If I look inward at my own heart, I realize that the reason I’m asking this question is because I want to be recognized for my work. I want others to view my ideas, and I want to feel validated. This doesn’t mean that I also don’t enjoy the process. It simply means that I want my work to be acknowledged.
I don’t believe that it’s wrong to think that way. As humans we all want some portion or version of our work to be recognized and received by others. The problem arises when we stop working because we are not receiving that validation.
Using myself as the example, I love writing. I always have. As a small child I would write stories and create worlds. I dreamed up all kinds of crazy adventures. As I grew older and learned that there were rules to writing I fell away from the practice.
I would still write things, but I would keep them secret because I didn’t want others to judge my writing based on these rules. When I went to college, I avoided being a communications major because I didn’t want my writing to be judged or graded based on technical skill.
I wanted to write without the expectation that whatever I decided to write about would be bound by rules, so I stopped writing for a long time. I stopped writing my stories and pursuing that dream. Instead I took up other hobbies and dreams.
I say all that to say, I knew that I would have to change my writing style, and I didn’t want to. I wanted the recognition but I didn’t want to put in the work to “get better”. I wanted the validation based on raw talent, so I quit.
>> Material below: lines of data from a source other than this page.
First-principles data

* AgPd2Y4 in R-3m, rhombohedral, (10-11) facet, thickness t = 12.6 Å: HSE06 computed bandgap 0.00 eV
* CoNb8 in I4/mmm, tetragonal, (100) facet, thickness t = 19.2 Å: HISS computed bandgap 0.00 eV
* SnRuLa, (001)-cut slab, ca. 10 Å thick, in the ordered crystal's own setting, outermost La sites occupied by Ce: HSE06 computed bandgap 0.00 eV
* FeB-type titanium monosilicide, (110) facet, thickness t = 7.9 Å: vdW-DF-cx computed bandgap 0.00 eV [observed: bulk TiSi (Pnma): band gap 0 eV (metallic, no gap)]
* Ba3Sr in P-6m2: HSE06 computed bandgap 0.00 eV
* Sr2SbBr in R-3m, (11-20) surface, 4.7 Å film: HSE12 computed bandgap 1.90 eV
* YK2O6I in Fm-3m, cubic, (110) facet, thickness t = 11.6 Å: HSE12 computed bandgap 3.97 eV
* IrNbTaTi in F-43m, cubic, (110) facet, thickness t = 11.2 Å: PBEsol computed bandgap 0.00 eV
* MgCoGa2 in P21/c, (010) surface, 10.7 Å film: LDA computed bandgap 0.00 eV
* tantalum dihydride, (111)-cut slab, ~10 Å thick, outermost H replaced by N: HSE06 computed bandgap 0.00 eV
* Ag3RbSe2 in C2/m, monoclinic, (100) facet, thickness t = 15.0 Å: HSE06 computed bandgap 0.76 eV
* Ga8CuZn7Eu4 in I-42m, tetragonal: HISS (remark: not the ground state) computed bandgap 0.00 eV
* Zn2Ca2Sr in Cmmm, orthorhombic, (100) facet, thickness t = 8.8 Å: HSE06 computed bandgap 0.00 eV
* Pd2HfO6 in P-31m, trigonal: r2SCAN computed bandgap 1.42 eV
* SnCdAsSb in Cm, monoclinic: PBEsol computed bandgap 0.00 eV
* BeHg5Te6 in Cm: HSEsol computed bandgap 0.36 eV
* Mo3Ta3C4 in P4mm, tetragonal: r²SCAN+SOC computed bandgap 0.00 eV
* CuPd2Sc in I4/mmm, tetragonal, (100) facet, thickness t = 8.0 Å: HSE06 computed bandgap 0.00 eV
* CrZrB in P4/nmm, tetragonal, (001) facet, thickness t = 13.4 Å: HSE06 computed bandgap 0.00 eV
* NbHfLaN3 in P21/m, monoclinic, (100) facet, thickness t = 16.7 Å: r2SCAN computed bandgap 0.00 eV
* Cd3Mg2STe4 in Imm2, orthorhombic, (100) facet, thickness t = 6.7 Å: HSEsol computed bandgap 2.70 eV
* Y2CBr2 in R-3m, rhombohedral, ultrathin sheet, 2-layer-thick film: HSEsol+SOC computed bandgap 1.51 eV
* YCuBC in P4/nmm, (100) surface, 7.1 Å film: HISS computed bandgap 0.00 eV
* Cu2Au8Mn in C2/m, monoclinic, (110) facet, thickness t = 7.7 Å: AM05 computed bandgap 0.00 eV
* SbSe2 in R-3m, rhombohedral: r²SCAN+D3(BJ) computed bandgap 0.00 eV
* ZnCu2Mg4 in R-3m, rhombohedral, (0001) facet, thickness t = 14.1 Å: HSEsol computed bandgap 0.00 eV
* InRh5Ta4 in P4/mmm, tetragonal, (110) facet, thickness t = 6.1 Å: HSE06 computed bandgap 0.00 eV
* ZnCd5Te6 in P31m, trigonal, (10-10) facet, thickness t = 13.6 Å: HSEsol computed bandgap 2.10 eV
* PtSn2Se6 in C2/m, monoclinic: HSE06 computed bandgap 1.04 eV
* Cu4Al4S4TeSe3 in Pm: LDA computed bandgap 0.00 eV
* HRhS2 in Pmn21, orthorhombic, ultrathin sheet, 2-layer-thick film: HSE06+D3 computed bandgap 1.59 eV
* As5P in Aem2, orthorhombic: rev-vdW-DF2 computed bandgap 0.00 eV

Since graduating, I’ve started and stopped blogs because I was not receiving the recognition I thought I deserved. I would write a few posts and they would go unnoticed so I would stop. This digital age as conditioned us to crave the recognition of others without fully enjoying the process.
Even though I enjoy writing, I stopped because others weren’t recognizing me. When I say it like that it sounds foolish. Why stop doing something that I love because of others? If I truly enjoy something then the recognition is not necessary.
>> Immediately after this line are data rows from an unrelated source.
Calculated properties

Formula  Symmetry  System  Theory  Remark  Net moment [μB per atom]  experimental value
potassium hexachloromolybdate(IV)  Fm-3m  +2.25% biaxial strain in the (111) plane  DFT (PBEsol)  -  0.22  -
Hf2TiVO8  P2  -  WC  -  0.08  -
1T-chromium diselenide  -  -  rVV10  -  0.74  -
ScVCu2  P4/mmm  -  DFT-LDA  -  0.40  -
Fe2Pt2PdNi3  Pmm2  -3% uniaxial strain along [001]  DFT (PBEsol)  -  1.14  -
CoC2N2S2  -  2D slab, +3% biaxial strain in its plane  DFT (PBE)  -  0.14  -
Fe4RhCo3  P4/mmm  -3.6% biaxial strain in the (001) plane, other dimensions held  DFT-LDA  -  2.03  -
LaTiAl2O6  R32  on the lattice of LaYAl2O6  HSE06 hybrid DFT  -  0.10  -
Ta3VO8  P2/m  -1% biaxial strain in the (001) plane  r2SCAN meta-GGA  -  0.27  -
FeCoB2  Amm2  -  MS2  -  0.42  -
Mn3AsC  Pm-3m  -  DFT-LDA  not the ground state  0.71  -
FeNi2O3  P-3m1  -0.8% biaxial strain in the (10-10) plane  vdW-DF-C09  not the ground state  1.13  -
L10 PtFe  P4/mmm  -  BLYP  -  1.61  net moment 1.7 μB/atom
FeHf2NbO8  Cmm2  -  DFT (PBEsol)  -  0.42  -
Cu2NiAs2O7  C2/c  -  PBE+U  -  0.00  -
CoAgAl2  P4/mmm  -  DFT-LDA  -  0.09  -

Who cares if I’m good or not? Who cares if it makes money? Who cares? As long as I am enjoying what I’m doing then it should not matter. Everything you do does not need to bring you some sort of recognition.
I’ll keep this in mind as I continue life. There are things that I do that I absolutely would love to be recognized and remembered for. However, achieving that level of success should not be the standard for everything I do.
I' am deciding to persevere in the uncertainty that is my writing career. I’ll continue to write without the expectation of ever being recognized because I love the practice. That’s how it should be.